When I was young things weren’t so different. I grew up on a farm in the Lower Valais area of Switzerland. It was my mother who was in charge of the chickens and eggs, and who was the boss in the kitchen and in the vegetable garden. But unlike Switzerland at that time, there’s another important factor in developing countries today: women often also have to carry out physically very demanding tasks, like carrying water and wood, as well as doing heavy work in the fields.
All of this leaves its mark on women. Many of them suffer from poor health. Since they work long hours – even girls of school age – they are often poorly educated. And since women are not the ones with power, their income is often very low.
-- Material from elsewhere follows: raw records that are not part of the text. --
Si 4.62 4.446 2.513
Si 7.698 4.446 2.513
Si 0.002 7.112 2.512
Si 3.08 7.112 2.513
C 6.161 -3.552 4.399
C 1.543 -0.886 4.402
C 4.622 -0.886 4.402
C 7.701 -0.886 4.401
C 0.004 1.781 4.402
C 3.082 1.781 4.404
C 6.161 1.781 4.402
C 1.543 4.447 4.402
C 4.622 4.447 4.402
C 7.7 4.447 4.401
C 0.004 7.113 4.399
C 3.082 7.113 4.401
Si 7.699 -4.44 5.025
Si 3.083 -1.774 5.026
Si 6.162 -1.776 5.024
Si 1.543 0.892 5.026
Si 4.623 0.892 5.025
Si 7.702 0.892 5.024
Si 0.004 3.558 5.026
Si 3.083 3.559 5.025
Si 6.162 3.559 5.026
Si 1.542 6.226 5.024
Si 4.623 6.226 5.024
Si 0.004 8.889 5.025
C 7.699 -4.439 6.913
C 3.084 -1.773 6.916
C 6.165 -1.776 6.912
C 1.543 0.892 6.918
C 4.626 0.892 6.917
C 7.706 0.893 6.912
C 0.006 3.559 6.916
C 3.084 3.562 6.917
C 6.164 3.56 6.915
C 1.543 6.228 6.912
C 4.625 6.228 6.912
C 0.005 8.889 6.913
Si 4.626 -2.66 7.548
Si 7.703 -2.663 7.548
Si -0.002 0 7.538
Si 3.085 0.003 7.541
Si 6.173 0 7.536
Si 1.544 2.672 7.541
Si 4.628 2.673 7.538
Si 7.703 2.669 7.547
Si 0.008 5.338 7.548
Si 3.085 5.348 7.536
Si 6.162 5.338 7.547
Si 1.544 8.004 7.548
C 4.629 -2.655 9.442
C 7.708 -2.663 9.442
C -0.008 -0.003 9.431
C 3.088 0.007 9.445
C 6.184 -0.003 9.427
C 1.549 2.672 9.445
C 4.63 2.674 9.44
C 7.704 2.669 9.441
C 0.014 5.338 9.442
C 6.162 5.339 9.441
C 3.089 5.358 9.427
C 1.547 8.009 9.442
Si 1.523 0.88 10.013
Si 4.652 0.884 10.007
Si 3.09 3.588 10.007
Si 7.696 -4.439 10.072
Si 3.088 -1.776 10.073
Si 6.171 -1.776 10.07
Si 7.713 0.893 10.07
Si 0.005 3.563 10.073
Si 6.172 3.565 10.071
Si 1.546 6.234 10.07
Si 4.629 6.235 10.07
Si 0.003 8.886 10.072
C 1.397 0.808 11.913
C 4.768 0.823 11.901
C 3.096 3.72 11.901
C 7.681 -4.445 11.958
C 3.085 -1.769 11.96
C 6.18 -1.781 11.956
C 7.723 0.886 11.957
C 0.01 3.558 11.96
C 6.166 3.561 11.957
C 1.547 6.244 11.956
C 4.628 6.247 11.957
C -0.009 8.876 11.958
Si 6.162 -3.548 12.597
Si 1.522 -0.953 12.608
Si 4.644 -0.945 12.603
Si 7.704 -0.885 12.598
Si -0.065 1.796 12.608
Te 3.083 1.781 12.6
Si 6.231 1.8 12.604
Si 7.703 4.448 12.597
Si 1.502 4.496 12.603
Si 4.673 4.498 12.604
Si 0.007 7.112 12.597
Si 3.085 7.116 12.598
C 6.156 -3.552 14.481
C 1.536 -0.891 14.485
C 4.62 -0.887 14.482
C 7.697 -0.887 14.481
C -0.005 1.777 14.485
C 6.16 1.777 14.481
C 1.541 4.446 14.482
C 4.618 4.447 14.481
C 7.696 4.445 14.481
C 0.001 7.109 14.481
C 3.079 7.111 14.481
C 3.072 1.775 14.652
Si 4.618 -2.674 15.114
Si 7.685 -2.662 15.114
Si -0.006 -0.002 15.116
Si 6.161 -0.001 15.114
Si 4.663 2.693 15.15
Si 7.703 2.669 15.113
Si -0.008 5.338 15.114
Si 3.079 5.338 15.114
Si 6.162 5.339 15.113
Si 1.536 7.988 15.114
Si 3.075 -0.056 15.154
Si 1.488 2.692 15.154
C 4.611 -2.67 17
C 7.688 -2.667 17
C -0.007 -0.003 17
C 3.072 -0.012 17.02
C 6.15 -0.002 16.999
C 1.525 2.668 17.02
C 4.617 2.667 17.017
C 7.691 2.665 16.999
C -0.008 5.33 17
C 3.072 5.329 16.999
C 6.152 5.33 16.999
C 1.534 7.993 17
Si 7.69 -4.445 17.63
Si 3.072 -1.791 17.641
Si 6.149 -1.78 17.63
Si 1.527 0.883 17.637
Si 4.615 0.882 17.636
Si 7.689 0.887 17.629
Si -0.016 3.557 17.641
Si 3.071 3.557 17.636
Si 6.159 3.557 17.639
Si 1.532 6.217 17.63
Si 4.612 6.217 17.629
Si -0.006 8.884 17.63
C 7.687 -4.447 19.524
C 3.069 -1.785 19.53
C 6.147 -1.782 19.524
C 1.53 0.884 19.528
C 4.609 0.884 19.527
C 7.687 0.885 19.524
C -0.012 3.552 19.53
C 3.069 3.551 19.527
C 6.15 3.552 19.529
C 1.53 6.216 19.524
C 4.609 6.216 19.524
C -0.008 8.882 19.524
Si 4.61 -2.672 20.15
Si 7.686 -2.67 20.15
Si -0.009 -0.004 20.149
Si 3.07 -0.005 20.15
Si 6.149 -0.004 20.149
Si 1.529 2.663 20.15
Si 4.61 2.663 20.15
Si 7.689 2.662 20.149
Si -0.01 5.33 20.15
Si 3.07 5.329 20.149
Si 6.149 5.33 20.149
Si 1.53 7.993 20.15
C 4.612 -2.669 22.037
C 7.689 -2.669 22.037
C -0.007 -0.003 22.036
C 3.072 -0.003 22.037
C 6.151 -0.003 22.036
C 1.533 2.664 22.037
C 4.612 2.664 22.036
C 7.69 2.663 22.036
C -0.007 5.33 22.037
C 3.072 5.33 22.036
C 6.151 5.33 22.036
C 1.532 7.995 22.037
Si 6.151 -3.557 22.667
Si 1.533 -0.891 22.666
Si 4.612 -0.891 22.666
Si 7.69 -0.891 22.666
Si -0.006 1.775 22.666
Si 3.072 1.775 22.666
Si 6.151 1.775 22.666
Si 1.533 4.441 22.666
Si 4.612 4.441 22.666
Si 7.69 4.441 22.666
Si -0.006 7.107 22.667
Si 3.072 7.107 22.666
C 6.153 -3.556 24.56
C 1.535 -0.89 24.559
C 4.614 -0.89 24.559
C 7.692 -0.89 24.56
C -0.004 1.776 24.559
C 3.074 1.776 24.559
C 6.153 1.776 24.559
C 1.535 4.442 24.559
C 4.614 4.442 24.559
C 7.692 4.442 24.559
C -0.004 7.108 24.56
C 3.074 7.108 24.56
Si 4.614 -2.667 25.182
Si 7.692 -2.667 25.182
Si -0.004 -0.001 25.182
Si 3.075 -0.001 25.182
Si 6.153 -0.001 25.182
Si 1.535 2.665 25.182
Si 4.614 2.665 25.182
Si 7.692 2.665 25.182
Si -0.004 5.331 25.182
Si 3.075 5.331 25.182
Si 6.153 5.331 25.182
Si 1.535 7.997 25.182
C 4.615 -2.666 27.07
C 7.694 -2.666 27.07
C -0.002 0 27.07
C 3.076 0 27.07
C 6.155 0 27.07
C 1.537 2.666 27.07
C 4.615 2.666 27.07
C 7.694 2.666 27.07
C -0.002 5.332 27.07
C 3.076 5.332 27.07
C 6.155 5.332 27.07
C 1.537 7.998 27.07
Si 7.694 -4.444 27.694
Si 3.076 -1.777 27.694
Si 6.155 -1.778 27.694
Si 1.537 0.889 27.694
Si 4.616 0.889 27.694
Si 7.694 0.889 27.694
Si -0.002 3.555 27.694
Si 3.076 3.555 27.694
Si 6.155 3.555 27.694
Si 1.537 6.221 27.694
Si 4.616 6.221 27.694
Si -0.002 8.887 27.694
C 7.696 -4.443 29.582
C 3.078 -1.776 29.582
C 6.157 -1.777 29.582
C 1.539 0.889 29.583
C 4.617 0.889 29.582
C 7.696 0.89 29.582
C 0 3.556 29.582
C 3.078 3.556 29.582
C 6.157 3.556 29.582
C 1.539 6.222 29.582
C 4.617 6.222 29.582
C 0 8.888 29.582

In the IAASTD study we came to the conclusion that things must not go on like this. I remember the moving appeal by the representative from Kyrgyzstan to the final meeting of the IAASTD. On behalf of many others he called for the role of women to be recognised and stressed in the final report. The situation of women should be improved with new laws and suitable mechanisation, the scientists demanded.
So what is to be done?
I think that here again there are many paths which could lead to the same goal. Governments must be persuaded to guarantee equal access to education and property for women. But here it is mainly non-governmental organisations and non-profit making organisations like Biovision which can help to get this process off the ground. Women must be educated, they must have access to information, to the latest scientific knowledge about their areas of activity and to technical aids. And in order to give them the chance to become part of the economy, they must have better opportunities to obtain micro credits. And above all, they should be paid properly.
At the same time, we should be learning from these women. It is often the case that farming knowledge is to be found not among the men who rule, but among the women who do the work. So that is where we must go if we want to understand how agriculture works on small farms, and how it could be improved.
There is nothing new about the fact that women play an important role on farms. It is high time that we should recognise it and offer them the place and the chances that they deserve.